JESSAMYN'S SEPHARDIC CHALLAH

--Adapted from Food & Wine Magazine


3 1/2 tablespoons sesame seeds
2 tablespoons caraway seeds
2 1/4 tsp. instant yeast
2 cups lukewarm water
5 cups (780 grams) bread flour
2 1/2 Tblsp. (50 grams) olive oil
2 Tblsp. (40 grams) honey
1 Tblsp. (16 grams) kosher salt
(One egg, for glaze)

1. In a skillet, toast the sesame and caraway seeds for a few minutes over moderate heat. (You may reduce the amount of sesame and caraway seeds and add anise seeds if you like).

2. In the bowl of a standing electric mixer fitted with the dough hook, combine the flour and yeast with the olive oil, honey, and water, and mix on low speed until a very soft dough forms. Add the salt and all but 1 Tblsp. of the seeds and mix on medium-low speed, until dough is soft and supple, about 10 minutes.

3. Transfer dough to large oiled bowl. Cover with plastic wrap and let stand until dough has doubled, about one hour.
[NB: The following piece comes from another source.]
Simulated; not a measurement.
{"formula": "Ti2MnCoPt2Ga2", "space_group": "P-4m2", "property": "relaxed structure and formation energy", "method": {"name": "r²SCAN", "program": "dft", "known_error": "On magnetic metals in our tests, it missed measured formation enthalpies by 0.08 eV per atom and volumes by 2% on average. Its competing phases and elements may have used any of our builds. Put on one zero, their energies agreed within 0.13 meV per atom in nine of ten, but about one magnetic run in fifty ended in another state."}, "notes": ["A learned potential took the relaxation's first steps, and DFT finished it. No distortion of lower symmetry was looked for, except any that an order of spins or orbitals brings, so the crystal may be unstable against one.", "The values with spin–orbit coupling rest on a further run, with no atom moved and the spins started along c. All the others leave it out.", "The hull is built from a list of measured and predicted phases of these elements, in the same method. Most of those were relaxed by a learned potential and then loosely by DFT, which in a few left the potential's cell as it was.", "In our tests the cohesive energies of 22 transition metals missed by 0.4 eV per atom on average, and a compound carries its elements' errors in proportion.", "The states at the Fermi level are averaged over about 0.1 eV.", "A label such as Pt1 counts that element's sites, in the structure's order.", "Our list of phases has no other structure of this formula, so none was compared.", "r²SCAN puts the magnetic metals Cr, Fe and Co too low in energy beside many of their compounds, so one that has been made can seem unstable, most of all where that element is among its competing phases. In our tests, the formation energies of CoSb, Co₂P, Zr₂Co, HfCo₂, FeGe, FeSi and Cr₃Si lay about 0.1 to 0.2 eV per atom above measured ones, but those of Pt's alloys with Cr or Fe (CrPt₃, FePt, FePt₃ and Fe₃Pt) lay about as far below.", "r²SCAN can give a metal moments that are too large, or that the real one lacks, and can choose the wrong order."], "caution": "Some of these results are doubtful; see the notes after them.", "structure": {"cell": {"a": 4.298, "c": 6.208}, "sites": [["Ti", "2g", 0, 0.5, 0.255], ["Mn", "1a", 0, 0, 0], ["Co", "1c", 0.5, 0.5, 0.5], ["Pt", "1b", 0.5, 0.5, 0], ["Pt", "1d", 0, 0, 0.5], ["Ga", "2g", 0, 0.5, 0.7462]], "relaxed_in": "r²SCAN", "before_relaxation": {"source": "a calculated one from the Open Quantum Materials Database", "space_group": "P-4m2", "cell": {"a": 4.279, "c": 6.087}, "sites": [["Ti", "2g", 0, 0.5, 0.2515], ["Mn", "1a", 0, 0, 0], ["Co", "1c", 0.5, 0.5, 0.5], ["Pt", "1b", 0.5, 0.5, 0], ["Pt", "1d", 0, 0, 0.5], ["Ga", "2g", 0, 0.5, 0.7472]]}}, "values": {"formation_energy_eV_per_atom": -0.652, "energy_above_hull_meV_per_atom": 94, "cohesive_energy_eV_per_atom": 4.95, "band_gap_eV": 0.0, "states_at_fermi_level_per_eV_per_atom": 0.67, "unenhanced_sommerfeld_coefficient_mJ_per_K2_per_mol_of_atoms": 1.58, "density_g_per_cm3": 10.7, "volume_Å3_per_atom": 14.34, "magnetic_order": "ferrimagnetic", "kind_of_order_is_decided_in_this_method": false, "net_moment_μB_per_formula_unit": 1.25, "formation_energy_with_spin_orbit_eV_per_atom": -0.648, "band_gap_with_spin_orbit_eV": 0.0, "states_at_fermi_level_with_spin_orbit_per_eV_per_atom": 0.67, "dimensions_of_bonding": 3, "is_polar": false, "nearest_neighbours_Å": {"Ti–Co": 2.63, "Ti–Pt": 2.63, "Co–Ga": 2.64, "Pt–Ga": 2.64, "Mn–Ga": 2.66}, "neighbours": {"Ti": "2 Co at 2.63 Å, 4 Pt (2 at 2.63 and 2 at 2.67 Å), 2 Mn at 2.67 Å and 5 Ga (4 at 3.04 and 1 at 3.05 Å)", "Mn": "4 Ga at 2.66 Å, 4 Ti at 2.67 Å and 6 Pt (4 at 3.04 and 2 at 3.10 Å)", "Co": "4 Ti at 2.63 Å, 4 Ga at 2.64 Å and 6 Pt (4 at 3.04 and 2 at 3.10 Å)", "Pt1": "4 Ga at 2.66 Å, 4 Ti at 2.67 Å, 4 Mn at 3.04 Å and 2 Co at 3.10 Å", "Pt2": "4 Ti at 2.63 Å, 4 Ga at 2.64 Å, 4 Co at 3.04 Å and 2 Mn at 3.10 Å", "Ga": "2 Co at 2.64 Å, 4 Pt (2 at 2.64 and 2 at 2.66 Å), 2 Mn at 2.66 Å and 5 Ti (4 at 3.04 and 1 at 3.05 Å)"}, "lowest_mixture_of_other_formulas": [{"formula": "TiPtGa", "space_group": "P-62c", "share_of_atoms": 0.562, "formation_energy_eV_per_atom": -0.909, "structure_is_by_analogy": true}, {"formula": "Co2TiGa", "space_group": "Fm-3m", "share_of_atoms": 0.25, "formation_energy_eV_per_atom": -0.509, "structure_is_from": "the Materials Project"}, {"formula": "Mn3Pt", "space_group": "I4/mmm", "share_of_atoms": 0.125, "formation_energy_eV_per_atom": -0.479, "structure_is_by_analogy": true}, {"formula": "MnPt", "space_group": "P4/mmm", "share_of_atoms": 0.062, "formation_energy_eV_per_atom": -0.76, "structure_is_from": "the Materials Project"}], "energy_above_that_mixture_meV_per_atom": 94}, "notes_on_the_results": {"notes": ["The formation energy is relative to ω-Ti (lower in r²SCAN than its usual form), antiferromagnetic δ-Mn (lower in r²SCAN than its usual form), ferromagnetic fcc Co (lower in r²SCAN than its usual form), fcc Pt and α-Ga.", "The magnetic order is undecided, since the lowest states are too close to rank with confidence."]}, "run_times": {"relaxation_and_ground_state": ["The learned potential PET-OMat, first guess at the structure, which DFT may not use (8 atoms): 9 s on 4 vCPUs (AMD EPYC).", "r²SCAN single point, 8 runs (8 atoms, spin-polarised): from 13 s (96 k-points) to 50 s (720 k-points) on 4 vCPUs (AMD EPYC), summing to 3.6 min.", "r²SCAN single point, 7 runs (spin-polarised): from 14 s (16 atoms, 200 k-points, light settings) to 56 s (16 atoms, 250 k-points, light settings) on 16 vCPUs (AMD EPYC), summing to 3.9 min.", "r²SCAN relaxation, 4 runs (spin-polarised): from 15 s (8 atoms, 288 k-points, 6 steps) to 56 s (16 atoms, 144 k-points, 9 steps) on 16 vCPUs (AMD EPYC), summing to 2.4 min.", "r²SCAN single point with band energies (8 atoms, 720 k-points, bands at 186 k-points, spin-polarised): 19 s on 16 vCPUs (AMD EPYC).", "r²SCAN single point with density of states (8 atoms, 245 k-points, 1,960-point k-mesh for the density of states, spin-polarised): 16 s on 16 vCPUs (AMD EPYC).", "r²SCAN+SOC single point with density of states (8 atoms, 245 k-points, 1,960-point k-mesh for the density of states): 39 s on 16 vCPUs (AMD EPYC).", "Together these used 2.3 vCPU-hours."]}}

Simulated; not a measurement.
{"formula": "InVO4", "space_group": "Cmcm", "property": "relaxed structure and ground state", "method": {"name": "PBE+U (U = 2.4 eV on V)", "program": "dft", "in_general": "The crystal is relaxed with density functional theory in a plane-wave PAW code, using PBE+U, with spin. That is PBE, a GGA functional, with Dudarev's U of 2.4 eV on V, 2.8 eV on Cr, 3.9 eV on Mn, 3.5 eV on Fe, 3.32 eV on Co, 6.2 eV on Ni, 4.38 eV on Mo and 6.2 eV on W. DFT starts from a learned potential's guess (PET-MAD or PET-OMat) where that lies near the starting structure, and from the starting structure too where the guess goes far. A few collinear magnetic orders are tried wherever a moment survives, and the relaxation keeps the starting symmetry unless such an order, or an order of the orbitals, lowers it. All this is at 0 K, for perfectly ordered crystals, without zero-point energy, spin–orbit coupling or long-range dispersion forces. Each U acts on the metal's d orbitals, made orthogonal to its neighbours' orbitals. The values are those that Wang et al. use (2021, Sci. Rep. 11, 15496), but we refitted V's, Cr's and Fe's to measured enthalpies, since theirs act on other orbitals and are too strong on these. With a U the d electrons can settle in several states, so the DFT code searches for the lowest within the cell. Where its orbitals have less symmetry than the crystal, the atoms are free to follow.", "caveats": ["The reference energies of O₂, F₂, Cl₂ and each metal with a U, and most values of U, were fitted to measured formation enthalpies, which may have included this crystal's."]}, "values": {"volume_Å3_per_atom": 14.17, "density_g_per_cm3": 4.49, "formation_energy_eV_per_atom": -2.203, "band_gap_eV": 3.04, "least_direct_gap_eV": 3.07, "magnetic_order": "none"}, "structure": {"cell": {"a": 5.795, "b": 8.703, "c": 6.74}, "sites": [["In", "4a", 0, 0, 0], ["V", "4c", 0, 0.3566, 0.25], ["O", "8f", 0, 0.2453, 0.048], ["O", "8g", 0.2435, 0.9716, 0.25]], "relaxed_in": "PBE+U (U = 2.4 eV on V)", "starting_structure": "a measured one from the Crystallography Open Database", "before_relaxation": {"space_group": "Cmcm", "cell": {"a": 5.765, "b": 8.542, "c": 6.592}, "sites": [["In", "4a", 0, 0, 0], ["V", "4c", 0, 0.3626, 0.25], ["O", "8f", 0, 0.2503, 0.0434], ["O", "8g", 0.2407, 0.9787, 0.25]]}}, "measured": ["Measured at an unlisted temperature: a = 5.765 Å, b = 8.542 Å and c = 6.592 Å (Touboul and Tolédano, Acta Crystallographica B 36, 240, 1980; COD 2106117). The relaxed volume is 4.7% larger. In the measured cell, the relaxed fractional coordinates put every atom within 0.07 Å of its measured place."], "notes_on_the_results": {"notes": ["Relaxed InVO₄: space group Cmcm, 12 atoms in the primitive cell, 14.17 Å³ per atom, 4.49 g/cm³", "Neighbours: In has 6 O (2 at 2.16 and 4 at 2.21 Å) [InO₆ octahedron, angles 79 to 101°]. V has 4 O (2 at 1.67 and 2 at 1.79 Å) [VO₄ tetrahedron]. O1 has 1 V at 1.67 Å and 1 In at 2.16 Å (V–O–In 134°). O2 has 1 V at 1.79 Å and 2 In at 2.21 Å. The shortest In–In distance is 3.37 Å and In–V 3.53 Å.", "Formation energy: −2.203 eV per atom, from tetragonal In (space group I4/mmm), V's fitted energy and O₂'s fitted energy.", "Magnetism: no moments survive from a start with parallel spins.", "Occupations of the d shells' natural orbitals, out of 1 for each spin, with U = 2.4 eV on V: V, 0.37, 0.34, 0.32, 0.30, 0.29 in both spins.", "Band gap (PBE+U): 3.04 eV, indirect, from Γ to a point near k = (0.22, 1, 0). The least direct gap is 3.07 eV, at the zone-boundary point k = (0, 1, 0). Here k is in the reciprocal axes of the conventional cell."]}, "run_times": {"this_calculation": ["PBE+U single point, 2 runs (12 atoms): 17 s (240 k-points) and 25 s (60 k-points, spin-polarised) on 4 vCPUs (Intel Xeon).", "PBE+U relaxation (12 atoms, 60 k-points, 7 steps): 63 s on 4 vCPUs (Intel Xeon).", "PBE+U single point with band energies, 2 runs (12 atoms, 240 k-points): 9 s (bands at 16 k-points) and 35 s (bands at 78 k-points) on 4 vCPUs.", "Together these used 9.9 vCPU-minutes."]}}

4. Put parchment paper on one large or two small baking sheets. Dust parchment with cornmeal, if desired. Turn the dough out onto a lightly floured work surface and press to deflate. Cut the dough in half and let rest for five minutes. Roll each piece into an 18-inch-long rope, and let rest for another five minutes; then roll each rope into a 30-inch rope. Beginning with one end of the coil, which will be the center of the coil, work outwards, forming each rope into a coil. Tuck the end under the coil.

5. Transfer coils to the baking sheet or sheets and cover with plastic wrap for about an hour, until nearly doubled.

6. Preheat oven to 400 F. Whisk the egg with one Tblsp. water. Brush over the loaves and let stand uncovered for 30 minutes. Brush again with egg wash and sprinkle with the reserved seeds. Bake the loaves in the center of the oven for 30 minutes, until they're golden brown. Transfer to racks and let cool completely before slicing.